How to show diffeomorphisms map boundaries to boundaries?

Question

Suppose I have a diffeomorphism $f: U \rightarrow V$ where $U$ is a simply connected open subset of $\mathbb{R}^n$. Consider any simply connected open or closed set $B$ such that the closure of $B$ is contained in $U$.

Let $f(B) = D$. Does it then always follows that $f(\partial B) = \partial D$? How can I prove this? It seems like it should be true... Any comments and suggestions are appreciated.

Answer 1

You actually just need a homeomorphism for this, and $B$ and $D$ can be any two closed subsets of some topological spaces (I assume that they are closed, since $f(\overline{B}) = \overline{D}$). You can prove the converse, i.e., that elements of the interior of $B$ are mapped to the interior of $D$ and viceversa. Indeed, an element $x$ of the interior of $D$ is contained in an open subset $W$ of $D$. Just map this neighborhood back: $f^{-1}(W)$ is an open neighborhood of the preimage $f^{-1}(x)$. The same works in the other direction.

To prove that in general $f(\overline{B}) = \overline{D}$ if $f$ is a homeomorphism and $f(B)=D$: the inclusion $\subseteq$ holds because $f$ is continuous, and the other inclusion because $f^{-1}$ is continuous.

Answer 2

Well, every homeomorphism between two bounded open sets $M$ and $M'$ in $\mathbb R^n$ induces a boundary correspondence in the following sense:

$x\in \partial M$ corresponds to the cluster set $$\{p\in \mathbb R^n: \exists \,(x_n) \to x \text{ such that } F(x_n)\to p\}$$
· · ·
**Study questions**
(A) According to Answer 1 in the thread on diffeomorphisms and boundaries, what kind of map is actually all that is needed?
(B) List every sentence ending in a question mark in the thread on diffeomorphisms and boundaries, including its title.
· · ·
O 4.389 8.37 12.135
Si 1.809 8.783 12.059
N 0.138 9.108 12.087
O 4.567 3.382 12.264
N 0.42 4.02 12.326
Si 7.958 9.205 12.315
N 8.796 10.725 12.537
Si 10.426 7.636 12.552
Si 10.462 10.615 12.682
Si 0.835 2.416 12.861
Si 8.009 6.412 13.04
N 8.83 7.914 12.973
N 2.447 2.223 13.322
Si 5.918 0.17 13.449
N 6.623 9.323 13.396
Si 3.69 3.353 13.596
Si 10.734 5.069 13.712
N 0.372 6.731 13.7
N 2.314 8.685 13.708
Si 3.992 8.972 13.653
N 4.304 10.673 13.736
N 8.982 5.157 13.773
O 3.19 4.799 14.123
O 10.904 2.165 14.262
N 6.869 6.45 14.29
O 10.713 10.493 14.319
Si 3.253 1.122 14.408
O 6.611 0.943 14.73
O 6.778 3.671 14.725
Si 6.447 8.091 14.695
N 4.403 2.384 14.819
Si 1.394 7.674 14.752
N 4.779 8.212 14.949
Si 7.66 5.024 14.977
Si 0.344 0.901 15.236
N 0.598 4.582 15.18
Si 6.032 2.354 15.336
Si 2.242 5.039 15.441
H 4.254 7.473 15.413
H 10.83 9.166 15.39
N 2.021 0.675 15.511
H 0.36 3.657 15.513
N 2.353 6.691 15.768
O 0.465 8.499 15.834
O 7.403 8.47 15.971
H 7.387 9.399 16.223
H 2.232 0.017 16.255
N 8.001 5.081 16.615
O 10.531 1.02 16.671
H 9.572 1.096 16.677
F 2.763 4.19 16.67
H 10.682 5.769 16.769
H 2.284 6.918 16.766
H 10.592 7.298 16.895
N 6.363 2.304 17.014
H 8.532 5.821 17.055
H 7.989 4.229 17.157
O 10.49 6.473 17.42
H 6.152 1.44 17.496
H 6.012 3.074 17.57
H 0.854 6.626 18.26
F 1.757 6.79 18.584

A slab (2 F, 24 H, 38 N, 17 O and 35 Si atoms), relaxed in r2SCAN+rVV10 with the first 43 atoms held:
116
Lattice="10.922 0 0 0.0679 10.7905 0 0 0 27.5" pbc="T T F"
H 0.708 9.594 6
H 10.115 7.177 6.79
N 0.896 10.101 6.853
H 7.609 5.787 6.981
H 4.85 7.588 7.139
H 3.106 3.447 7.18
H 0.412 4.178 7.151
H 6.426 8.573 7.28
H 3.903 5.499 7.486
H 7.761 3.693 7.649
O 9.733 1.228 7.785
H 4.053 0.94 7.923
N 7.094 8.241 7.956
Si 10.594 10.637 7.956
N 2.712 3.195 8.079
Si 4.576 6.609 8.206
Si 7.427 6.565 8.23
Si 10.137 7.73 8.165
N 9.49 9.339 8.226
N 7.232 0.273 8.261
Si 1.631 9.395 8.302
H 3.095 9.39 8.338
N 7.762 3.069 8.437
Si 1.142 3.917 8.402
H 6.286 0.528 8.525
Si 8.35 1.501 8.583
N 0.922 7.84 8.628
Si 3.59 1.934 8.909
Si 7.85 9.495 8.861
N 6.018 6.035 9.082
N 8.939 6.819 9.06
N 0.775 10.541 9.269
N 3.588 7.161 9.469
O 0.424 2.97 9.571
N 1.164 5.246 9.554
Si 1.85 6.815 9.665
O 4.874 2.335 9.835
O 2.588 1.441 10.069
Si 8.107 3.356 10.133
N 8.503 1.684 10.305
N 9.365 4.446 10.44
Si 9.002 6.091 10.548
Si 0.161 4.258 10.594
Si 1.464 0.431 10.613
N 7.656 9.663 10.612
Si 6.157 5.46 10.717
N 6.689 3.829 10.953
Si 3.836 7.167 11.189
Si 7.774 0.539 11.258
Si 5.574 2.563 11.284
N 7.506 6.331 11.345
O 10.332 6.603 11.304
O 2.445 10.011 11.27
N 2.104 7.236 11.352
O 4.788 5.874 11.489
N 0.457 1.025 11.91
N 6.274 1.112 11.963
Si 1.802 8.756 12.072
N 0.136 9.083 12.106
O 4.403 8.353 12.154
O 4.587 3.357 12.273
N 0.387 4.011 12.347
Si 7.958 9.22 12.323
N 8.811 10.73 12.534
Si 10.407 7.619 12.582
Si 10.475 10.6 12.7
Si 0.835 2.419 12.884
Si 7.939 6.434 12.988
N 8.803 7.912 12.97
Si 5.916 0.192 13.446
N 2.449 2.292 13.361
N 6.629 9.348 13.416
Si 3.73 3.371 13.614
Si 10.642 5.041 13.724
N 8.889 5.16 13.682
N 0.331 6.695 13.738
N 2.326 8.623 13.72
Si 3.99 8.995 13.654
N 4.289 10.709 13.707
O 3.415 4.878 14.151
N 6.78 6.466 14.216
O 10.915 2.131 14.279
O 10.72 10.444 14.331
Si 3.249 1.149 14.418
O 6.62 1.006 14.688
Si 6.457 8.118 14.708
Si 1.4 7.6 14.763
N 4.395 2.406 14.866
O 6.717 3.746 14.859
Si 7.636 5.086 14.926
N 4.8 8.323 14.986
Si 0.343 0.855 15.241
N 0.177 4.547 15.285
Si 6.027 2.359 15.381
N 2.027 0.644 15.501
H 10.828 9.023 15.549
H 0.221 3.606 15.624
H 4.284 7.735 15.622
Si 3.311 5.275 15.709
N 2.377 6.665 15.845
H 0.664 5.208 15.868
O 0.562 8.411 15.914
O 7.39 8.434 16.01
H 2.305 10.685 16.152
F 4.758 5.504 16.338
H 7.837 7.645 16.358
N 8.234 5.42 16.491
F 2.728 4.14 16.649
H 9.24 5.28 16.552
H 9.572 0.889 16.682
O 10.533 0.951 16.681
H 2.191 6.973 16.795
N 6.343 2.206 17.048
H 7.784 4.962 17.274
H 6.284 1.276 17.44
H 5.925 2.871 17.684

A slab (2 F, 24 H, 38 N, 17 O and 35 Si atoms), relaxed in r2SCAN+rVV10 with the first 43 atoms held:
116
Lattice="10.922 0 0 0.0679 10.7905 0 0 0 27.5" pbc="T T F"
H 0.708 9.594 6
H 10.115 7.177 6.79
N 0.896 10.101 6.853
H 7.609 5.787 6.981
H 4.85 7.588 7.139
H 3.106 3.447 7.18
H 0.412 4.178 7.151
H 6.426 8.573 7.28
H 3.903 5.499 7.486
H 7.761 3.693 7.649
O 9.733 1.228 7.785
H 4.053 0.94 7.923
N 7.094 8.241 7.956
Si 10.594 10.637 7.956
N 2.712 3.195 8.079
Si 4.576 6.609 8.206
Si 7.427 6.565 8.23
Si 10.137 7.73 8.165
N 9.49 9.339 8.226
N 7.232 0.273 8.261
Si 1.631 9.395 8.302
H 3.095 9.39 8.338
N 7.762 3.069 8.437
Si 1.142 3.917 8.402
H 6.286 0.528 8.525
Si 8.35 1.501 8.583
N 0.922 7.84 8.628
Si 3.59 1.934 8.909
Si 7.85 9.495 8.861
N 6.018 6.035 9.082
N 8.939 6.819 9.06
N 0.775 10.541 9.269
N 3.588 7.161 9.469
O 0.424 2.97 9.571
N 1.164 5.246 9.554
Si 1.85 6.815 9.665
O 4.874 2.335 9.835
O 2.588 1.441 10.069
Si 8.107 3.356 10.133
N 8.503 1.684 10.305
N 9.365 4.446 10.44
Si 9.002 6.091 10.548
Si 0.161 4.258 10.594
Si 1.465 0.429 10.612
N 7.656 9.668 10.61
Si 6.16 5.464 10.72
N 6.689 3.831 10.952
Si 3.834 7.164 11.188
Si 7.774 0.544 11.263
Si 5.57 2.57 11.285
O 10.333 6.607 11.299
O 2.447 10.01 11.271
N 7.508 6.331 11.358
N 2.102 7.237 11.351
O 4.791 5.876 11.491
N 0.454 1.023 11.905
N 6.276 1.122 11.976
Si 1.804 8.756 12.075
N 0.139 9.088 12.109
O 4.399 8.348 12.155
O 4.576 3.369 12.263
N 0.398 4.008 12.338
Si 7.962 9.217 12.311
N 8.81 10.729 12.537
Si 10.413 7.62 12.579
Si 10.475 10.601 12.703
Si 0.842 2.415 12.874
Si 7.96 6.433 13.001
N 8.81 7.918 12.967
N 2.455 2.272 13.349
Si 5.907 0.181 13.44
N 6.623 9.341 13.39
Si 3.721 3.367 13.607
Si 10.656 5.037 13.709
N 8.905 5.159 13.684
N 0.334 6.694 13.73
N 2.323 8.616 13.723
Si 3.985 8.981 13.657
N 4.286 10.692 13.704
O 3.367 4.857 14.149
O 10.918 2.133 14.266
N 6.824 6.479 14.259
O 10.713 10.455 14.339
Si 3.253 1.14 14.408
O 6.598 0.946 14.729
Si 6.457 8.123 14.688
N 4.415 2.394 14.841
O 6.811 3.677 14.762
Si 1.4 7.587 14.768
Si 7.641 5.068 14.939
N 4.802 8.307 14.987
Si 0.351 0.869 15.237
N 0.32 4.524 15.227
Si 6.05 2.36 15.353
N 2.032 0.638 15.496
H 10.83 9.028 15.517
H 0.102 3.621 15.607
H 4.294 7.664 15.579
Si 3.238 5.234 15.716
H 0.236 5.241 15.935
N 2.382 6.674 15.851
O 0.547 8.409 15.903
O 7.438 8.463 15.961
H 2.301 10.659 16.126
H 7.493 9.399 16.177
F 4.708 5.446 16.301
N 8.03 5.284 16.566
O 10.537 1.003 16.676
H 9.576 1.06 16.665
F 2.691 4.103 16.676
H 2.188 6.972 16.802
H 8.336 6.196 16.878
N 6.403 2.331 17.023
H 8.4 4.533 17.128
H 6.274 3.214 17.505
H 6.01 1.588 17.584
· · ·
**Results in order**
(A) A homeomorphism.

(B)
- How to show diffeomorphisms map boundaries to boundaries?
- Does it then always follows that $f(\partial B) = \partial D$?
- How can I prove this?